Abstract: Let $\gamma > 0\,$, $\beta > 0\,$, $\alpha > 0$ and $0 < \sigma N < 4$. In the present paper, we study, for $c > 0$ given, the constrained minimization problem \begin{equation*} \label{MinL2fixed} m(c):=\inf_{u\in S (c) }E(u), \end{equation*} where \begin{equation*} E (u):=\frac{\gamma}{2}\int_{\mathbb{R}^N}|\Delta u|^2\, dx -\frac{\beta}{2}\int_{\mathbb{R}^N}|\nabla u|^2\, dx-\frac{\alpha}{2\sigma+2}\int_{\mathbb{R}^N}|u|^{2\sigma+2}\, dx, \end{equation*} and \begin{equation*} S(c):=\left{u\in H^2(\mathbb{R}^N):\int_{\mathbb{R}^N}|u|^{2}\, dx=c\right}. \end{equation*} The aim of our study is twofold.
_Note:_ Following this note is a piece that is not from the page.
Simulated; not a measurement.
{"formula": "Ag2SnTe2Se", "space_group": "Cmc2_1", "property": "point defect", "of": {"defect": "Sr on Ag's site"}, "method": {"name": "r²SCAN+rVV10 supercell at one k-point, searched from several starting structures in PBEsol, corrected for its size, and set against HSE06's band edges", "program": "VASP 6.6.1, with our DFT code for the band edges and the permittivity, and pydefect 0.10.1 for the correction"}, "notes": ["Only the nearest neighbours are listed, so longer bonds may be left out.", "The remaining notes are on the crystal's structure and ground state.", "The ground state's two gaps alone don't show whether spin–orbit coupling has inverted the bands.", "r²SCAN+rVV10 puts Cu's and Ag's filled d levels too high, so such a compound's gap is typically 0.6 to 1.1 eV too narrow, and can close."], "caution": "Some of these results are doubtful; see the notes after them.", "values": {"stable_charges": null, "transition_levels": null, "formation_energy_with_fermi_level_at_valence_band_top_eV": null, "formation_energy_with_fermi_level_in_mid_gap_eV": null}, "structure": {"cell": {"a": 13.449, "b": 7.629, "c": 7.246}, "sites": [["Ag", "8b", 0.1559, 0.1683, 0], ["Sn", "4a", 0, 0.3402, 0.494], ["Te", "8b", 0.1681, 0.1746, 0.379], ["Se", "4a", 0, 0.3385, 0.8631]], "relaxed_in": "r²SCAN+rVV10", "starting_structure": "a calculated one from the Alexandria database"}, "ground_state": {"method": "r²SCAN+rVV10", "program": "our DFT code", "energy_above_hull_meV_per_atom": 58, "magnetic_order": "none"}, "notes_on_the_results": {"notes": ["Charges from +1 to −1 were calculated, in a supercell of 48 atoms whose images lie 10.5 Å apart. There, at one mean-value k-point, away from Γ, VASP relaxed ten defect structures with PBEsol, and then, with r²SCAN+rVV10, the best at each charge that the defect held. A relaxation stops, often at its first step in the second functional, once it is predicted to gain under 4 meV more in the first or 8 meV in the second, and that gain is counted. One that runs out of steps may have up to 50 meV left. The size correction (after Kumagai and Oba) uses a static permittivity of 12.0 to 14.3 by axis, from our DFT code's perturbation theory with r²SCAN. That functional gives this crystal a direct gap of only 0.20 eV, so the permittivity is a rough one, from a coarse k-mesh that avoids the points of high symmetry.", "The band edges are HSE06's, by our DFT code, 0.5 eV apart. Aligned by the mean electrostatic potential, HSE06's valence-band top lies 0.27 eV below r²SCAN+rVV10's, and its conduction-band bottom 0.11 eV above r²SCAN+rVV10's, whose gap is 0.15 eV with the supercell's settings. These values leave out spin–orbit coupling, which narrows the ground state's gap by 0.09 eV. Unless it is said below, a deep level stays put while those edges move, so its depth changes by that edge's shift.", "The defect's levels aren't settled, since at a charge of −1 the whole cell rearranged. Started from the same rearrangement, the perfect supercell gains nothing that matters in PBEsol, so the rearrangement is the defect's own, and reaches too far for this cell.", "The study goes on without counting those runs of the defect, so none of the numbers below is settled. That leaves no calculated state at a charge of −1, though one there may be stable. It may lie far lower, so any formation energy below may be far too high, and any charge beyond those that were calculated is a guess. As the Fermi level rises through the gap, the defect's charge goes from +1 to 0. (+1/0) isn't settled: at a charge of 0, not every starting structure settled in the search for a distortion that traps its electron. It isn't known whether the defect can turn negative.", "At a charge of +1, it has 1 Se at 2.99 Å, 4 Te at 3.15 to 3.63 Å and 1 Ag at 3.62 Å, where Ag had 1 Se at 2.66 Å and 3 Te at 2.75 to 2.79 Å, and lies 0.8 Å off the site, and one Te atom has moved 0.9 Å away from the defect's site.", "Formation energy, not settled: 1.15 eV with the Fermi level in mid-gap (0.88 eV at the valence-band top and 1.41 eV or less at the conduction-band bottom), under the conditions of growth that favour the defect most, with chemical potentials, counted from the elements at 0 K, of −4.47 eV for Sr and −0.12 eV for Ag, in equilibrium with elemental Te, solid Ag₂Te from the Materials Project, solid SnSe₂ from the Materials Project, solid AgSnTe₂ (structure by analogy) and solid SrSe from the Materials Project. These energies put the crystal 58 meV per atom above its competing phases of other formulas, so it is taken as level with them, which narrows the chemical potentials' range or fixes them.", "At a charge of −1 at least one starting structure didn't settle, or rearranged the whole cell, and is left out.", "These further numbers aren't settled. A state at a charge of −1 isn't counted, since the whole cell rearranged. If it is counted, then by r²SCAN+rVV10's own states, at +1, 0 and −1, (+1/−1) lies 0.11 eV below the conduction-band bottom, and (+1/0) lies 0.00 eV inside the conduction band."], "on_the_method": {"known_error": "Twenty donors' levels were 0.15 eV from measured ones on average, but the seven deeper than 0.1 eV were 0.4 off and the worst 1.4; formation energies were 0.5 eV off for Schottky and Frenkel pairs, nearly all in halides, and a like calculation of neutral oxygen vacancies was 0.8 eV off."}}, "run_times": {"this_property": ["Our DFT code, r²SCAN single point, 2 runs (12 atoms): 32 s (36 k-points) and 43 s (5×5×5 k-mesh) on 4 vCPUs (Intel Xeon).", "Our DFT code, r²SCAN single point with band energies, 2 runs (12 atoms, 72 k-points): 37 s (bands at 11 k-points) and 3.5 min (bands at 76 k-points) on 4 vCPUs.", "Our DFT code, HSE06 single point with band energies, 2 runs (12 atoms, 48 k-points): 4.6 min (bands at 2 k-points) and 5.1 min (bands at 4 k-points) on 16 vCPUs (AMD EPYC).", "Our DFT code, HSE06 single point (12 atoms, 48 k-points): 3.4 min on 16 vCPUs (AMD EPYC).", "Our DFT code, r²SCAN single point with band energies (12 atoms, 64 k-points, bands at 4 k-points): 21 s on 4 vCPUs (AMD EPYC).", "Our DFT code, r²SCAN DFPT permittivity and Born charges with their ground state (12 atoms, 3×3×3 k-mesh): 3.4 min on 16 vCPUs (AMD EPYC).", "Our DFT code, r²SCAN DFPT Γ-point phonons with their ground state (12 atoms, 3×3×3 k-mesh): 40 min on 16 vCPUs (AMD EPYC).", "pydefect, finite-size charge corrections, 10 runs: 2 to 3 s each on 4 vCPUs (AMD EPYC), summing to 21 s.", "Its runs, timed or not, include those on the perfect crystal, and any on an element, but not those behind its hull of competing phases."]}}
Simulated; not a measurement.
{"formula": "Y5IrPd2", "space_group": "Pbam", "property": "relaxed structure and formation energy", "method": {"name": "r²SCAN", "program": "dft", "known_error": "On alloys and other crystals with few anions or none in our tests, it missed measured formation enthalpies by 0.05 eV per atom and volumes by 1.5% on average. Its competing phases and elements may have used any of our builds. Put on one zero, their energies agreed within 0.13 meV per atom in nine of ten, but about one magnetic run in fifty ended in another state."}, "notes": ["A learned potential took the relaxation's first steps, and DFT finished it. No distortion of lower symmetry was looked for, except any that an order of spins or orbitals brings, so the crystal may be unstable against one.", "The values with spin–orbit coupling rest on a further run, with no atom moved. All the others leave it out.", "The hull is built from a list of measured and predicted phases of these elements, in the same method. Most of those were relaxed by a learned potential and then loosely by DFT, which in a few left the potential's cell as it was.", "In our tests the cohesive energies of 22 transition metals missed by 0.4 eV per atom on average, and a compound carries its elements' errors in proportion.", "The states at the Fermi level are averaged over about 0.1 eV.", "A label such as Y1 counts that element's sites, in the structure's order.", "The formation energy is relative to hcp Y (ferromagnetic in r²SCAN, unlike the real metal; the moments lower that metal by about 40 meV per Y atom), fcc Ir and fcc Pd (ferromagnetic in r²SCAN, unlike the real metal; the moments lower that metal by about 10 meV per Pd atom).", "Our list of phases has no other structure of this formula, so none was compared."], "structure": {"cell": {"a": 7.799, "b": 11.981, "c": 4.284}, "sites": [["Y", "2a", 0, 0, 0], ["Y", "4g", 0.1615, 0.2992, 0], ["Y", "4h", 0.1773, 0.5881, 0.5], ["Ir", "2c", 0, 0.5, 0], ["Pd", "4h", 0.0458, 0.8301, 0.5]], "relaxed_in": "r²SCAN", "before_relaxation": {"source": "a calculated one from the Alexandria database", "space_group": "Pbam", "cell": {"a": 7.699, "b": 12.016, "c": 4.364}, "sites": [["Y", "2a", 0, 0, 0], ["Y", "4g", 0.1592, 0.2964, 0], ["Y", "4h", 0.178, 0.5877, 0.5], ["Ir", "2c", 0, 0.5, 0], ["Pd", "4h", 0.0494, 0.8306, 0.5]]}}, "values": {"formation_energy_eV_per_atom": -0.725, "energy_above_hull_meV_per_atom": 38, "cohesive_energy_eV_per_atom": 5.22, "band_gap_eV": 0.0, "states_at_fermi_level_per_eV_per_atom": 0.74, "unenhanced_sommerfeld_coefficient_mJ_per_K2_per_mol_of_atoms": 1.74, "density_g_per_cm3": 7.05, "volume_Å3_per_atom": 25.02, "magnetic_order": "none", "formation_energy_with_spin_orbit_eV_per_atom": -0.718, "band_gap_with_spin_orbit_eV": 0.0, "states_at_fermi_level_with_spin_orbit_per_eV_per_atom": 0.75, "dimensions_of_bonding": 3, "is_polar": false, "nearest_neighbours_Å": {"Y–Ir": 2.72, "Y–Pd": 2.98}, "neighbours": {"Y1": "4 Pd at 2.98 Å and 6 Y (4 at 3.47 and 2 at 3.57 Å)", "Y2": "1 Ir at 2.72 Å, 4 Pd (2 at 3.10 and 2 at 3.15 Å) and 5 Y (2 at 3.54, 1 at 3.57 and 2 at 3.66 Å)", "Y3": "2 Ir at 2.76 Å (102° apart), 3 Pd (1 at 3.04, 1 at 3.08 and 1 at 3.77 Å) and 7 Y at 3.47 to 3.66 Å", "Ir": "6 Y (2 at 2.72 and 4 at 2.76 Å) [octahedron, angles 78 to 102°]", "Pd": "9 Y (8 at 2.98 to 3.15 and 1 at 3.77 Å)"}, "lowest_mixture_of_other_formulas": [{"formula": "Y5Ir2", "space_group": "C2/c", "share_of_atoms": 0.438, "formation_energy_eV_per_atom": -0.685, "structure_is_from": "the Materials Project"}, {"formula": "YPd", "space_group": "Cmcm", "share_of_atoms": 0.438, "formation_energy_eV_per_atom": -0.921, "structure_is_from": "the Materials Project"}, {"formula": "Y3Pd", "space_group": "Pnma", "share_of_atoms": 0.125, "formation_energy_eV_per_atom": -0.481, "structure_is_from": "the Materials Project"}], "energy_above_that_mixture_meV_per_atom": 38}, "notes_on_the_results": {"notes": ["No lower state came from starting with parallel or opposed spins."]}, "run_times": {"relaxation_and_ground_state": ["The learned potential PET-MAD, first guess at the structure, which DFT may not use (16 atoms): 13 s on 4 vCPUs (AMD EPYC).", "r²SCAN single point, 2 runs (16 atoms): 25 s (96 k-points, light settings) and 29 s (30 k-points, spin-polarised) on 4 vCPUs (AMD EPYC).", "r²SCAN single point, 10 runs: from 11 s (16 atoms, 240 k-points) to 29 s (32 atoms, 48 k-points, spin-polarised, light settings) on 16 vCPUs (AMD EPYC), summing to 2.8 min.", "r²SCAN relaxation (16 atoms, 120 k-points, 7 steps): 61 s on 16 vCPUs (Intel Xeon).", "r²SCAN single point with band energies (16 atoms, 112 k-points, bands at 126 k-points): 25 s on 16 vCPUs (AMD EPYC).", "r²SCAN single point with density of states (16 atoms, 48 k-points, 384-point k-mesh for the density of states): 17 s on 16 vCPUs (AMD EPYC).", "r²SCAN+SOC single point with density of states (16 atoms, 48 k-points, 384-point k-mesh for the density of states): 60 s on 16 vCPUs (AMD EPYC).", "Together these used 92 vCPU-minutes."]}}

On one hand, this minimization problem is related to the existence and orbital stability of standing waves for the mixed dispersion nonlinear biharmonic Schr\"odinger equation \begin{equation*} i \partial_t \psi -\gamma \Delta^2 \psi - \beta \Delta \psi + \alpha |\psi|^{2\sigma} \psi =0, \quad \psi (0, x)=\psi_0 (x),\quad (t, x) \in \mathbb{R} \times \mathbb{R}^N. \end{equation*} On the other hand, in most of the applications of the Concentration-Compactness principle of P.-L. Lions, the difficult part is to deal with the possible dichotomy of the minimizing sequences. The problem under consideration provides an example for which, to rule out the dichotomy is rather standard while, to rule out the vanishing, here for $c > 0$ small, is challenging. We also provide, in the limit $c \to 0$, a precise description of the behaviour of the minima. Finally, some extensions and open problems are proposed.